1939) was first heard on Clifford Thorton's 'Freedom and Unity' (Third World, 1967). Founding the CjR recording label in 1969 with artist Craig Johnson, McPhee (as a leader) recorded 'Underground Railroad', 'Trinity', and 'Nation Time'. By 1974, Swiss entrepreneur Werner X. Uehlinger, so engaged by McPhee's underground recordings, started Hat Hut records to release his work, eventually releasing the seminal 'Tenor' solo concert in 1976. Following early collaborations with Pauline Oliveros, McPhee's interests in extended technique and electronics were influenced by the theories of "deep listening." Re-emerging in the 1990s, McPhee has attracted wider attention from the North American creative jazz community, recording prodigiously on recording labels such as CIMP, Okkadisk, Music & Arts, and Victo, as well as beginning a fruitful relationship with Chicago reedman Ken Vandermark. Most recently, he has recorded with the Peter Brötzmann Chicago Tentet, Trio X, DJ Spooky, Oliveros' Deep Listening Band, and Mats Gustafsson's The Thing.

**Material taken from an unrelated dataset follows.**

When the reaction [C2H3O2]* + Ru(EtCp)(NC4H4) → EtCp* + [C2H3O2]Ru(NC4H4) (Ru(EtCp)(NC4H4) = (ethylcyclopentadienyl)(pyrrolyl)ruthenium) at a full inhibitor layer of acetic acid (bound by AcOH + OH* → C2H3O2* + H2O; 3.4 per nm²), less one molecule per cell, on non-crystalline SiO₂ with 4.1 surface OH groups per square nanometer (1.45 nm² cell, gas at 10 Pa) is calculated with transition-state theory on optB88-vdW//r2SCAN+rVV10 (remark: not checked against measurements; from a constrained structure, not a true saddle; one patch of a glass that a learned potential made; the slab has a lower form; with estimated vibrations), the log10 of the net rate per site in s⁻¹, ignoring competing reactions (150 °C) is -27.7, the log10 of the net rate per site in s⁻¹, ignoring competing reactions (250 °C) is -22.3 and the log10 of the net rate per site in s⁻¹, ignoring competing reactions (350 °C) is -18.9. When the reaction CH2NH* → CHNH* + H* on Si-terminated ZrSi2(021) (axes c < a < b) is calculated with rev-vdW-DF2 (remark: not checked against measurements), the reaction energy (each species adsorbed separately) is -0.06 eV.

Few musicians are more dedicated to the principles of free improvisation than bassist Dominic Duval. He has a prodigious technique; Duval plays the bass like an elongated guitar, with fast lines and textures. Rather than provide a low-pitched harmonic/rhythmic foundation, Duval more often than not plays like a horn player, interacting freely with other members of the ensemble. Best know for his extensive work with Cecil Taylor, Duval has also recorded with Trio X, Marshall Allen, Mark Whitecage, Frank Lowe, and John Oswald.
Shelley Burgon (pedal harp) received her MFA from Mills College where she studied and performed with with Alvin Curran, Chris Brown, Maggie Payne, Fred Frith, Pauline Oliveros, Maryanne Amacher, William Winant, and Jean Jerome. Shelley has developed a unique solo project processing her harp
using the computer software Supercollider. Exploiting the wide dynamic and harmonic range of her instrument, her digital processing comes to life in quadrophonic spatialization. She recently performed solo at Pauline Oliveros' Deep Listening Space in Kingston, NY. Since relocating to New York in 2002, Shelley has performed with John Zorn (Music for films by Joseph Cornell),a quartet with Chris Speed, Ikue Mori and Skuli Sverrisson, Tin Hat Trio, Marina Rosenfeld and Raz Mesanai. In November 2003 she was a part of the Ravished Limbs Improvised Music Festival where she shared the stage with Jim Black and Okkyung Lee. Shelley has recorded and performed with the projects such as Eyvind Kang's early music project of Atalanta Fugiens by Michael Maier, a quintet interpreting the American Jazz Songbook with saxophonist Jackson Moore and trumpeter Nate Wooley, and in a large ensemble of downtown New York musicians led by drummer Kenny Wolleson with music by various living composers and conduction by Butch Morris.
Trevor Dunn (contrabass) is best known for his involvement in avant-rock bands Mr. Bungle and Fantomas. He has performed/recorded with John Zorn's Electric Masada, David Krakauer's Klezmer Madness, Susie Ibarra, Marc Ribot, Ben Goldberg, John Schott and Jenny Scheinman. He can be heard on over forty recordings including his own Trio-Convulsant's "Sister Phanom Owl
Fish" (Ipecac Recordings). The trio completed a six week tour opening for
The Melvins in the Fall of 2004. In 2001 he was commissioned by the Elaine Kaufman Cultural Center to write a solo bass piece for Jon Deak. Mr. Deak Performed "Depaysemant" for prepared bass later that year at Merkin Hall, Lincoln Center.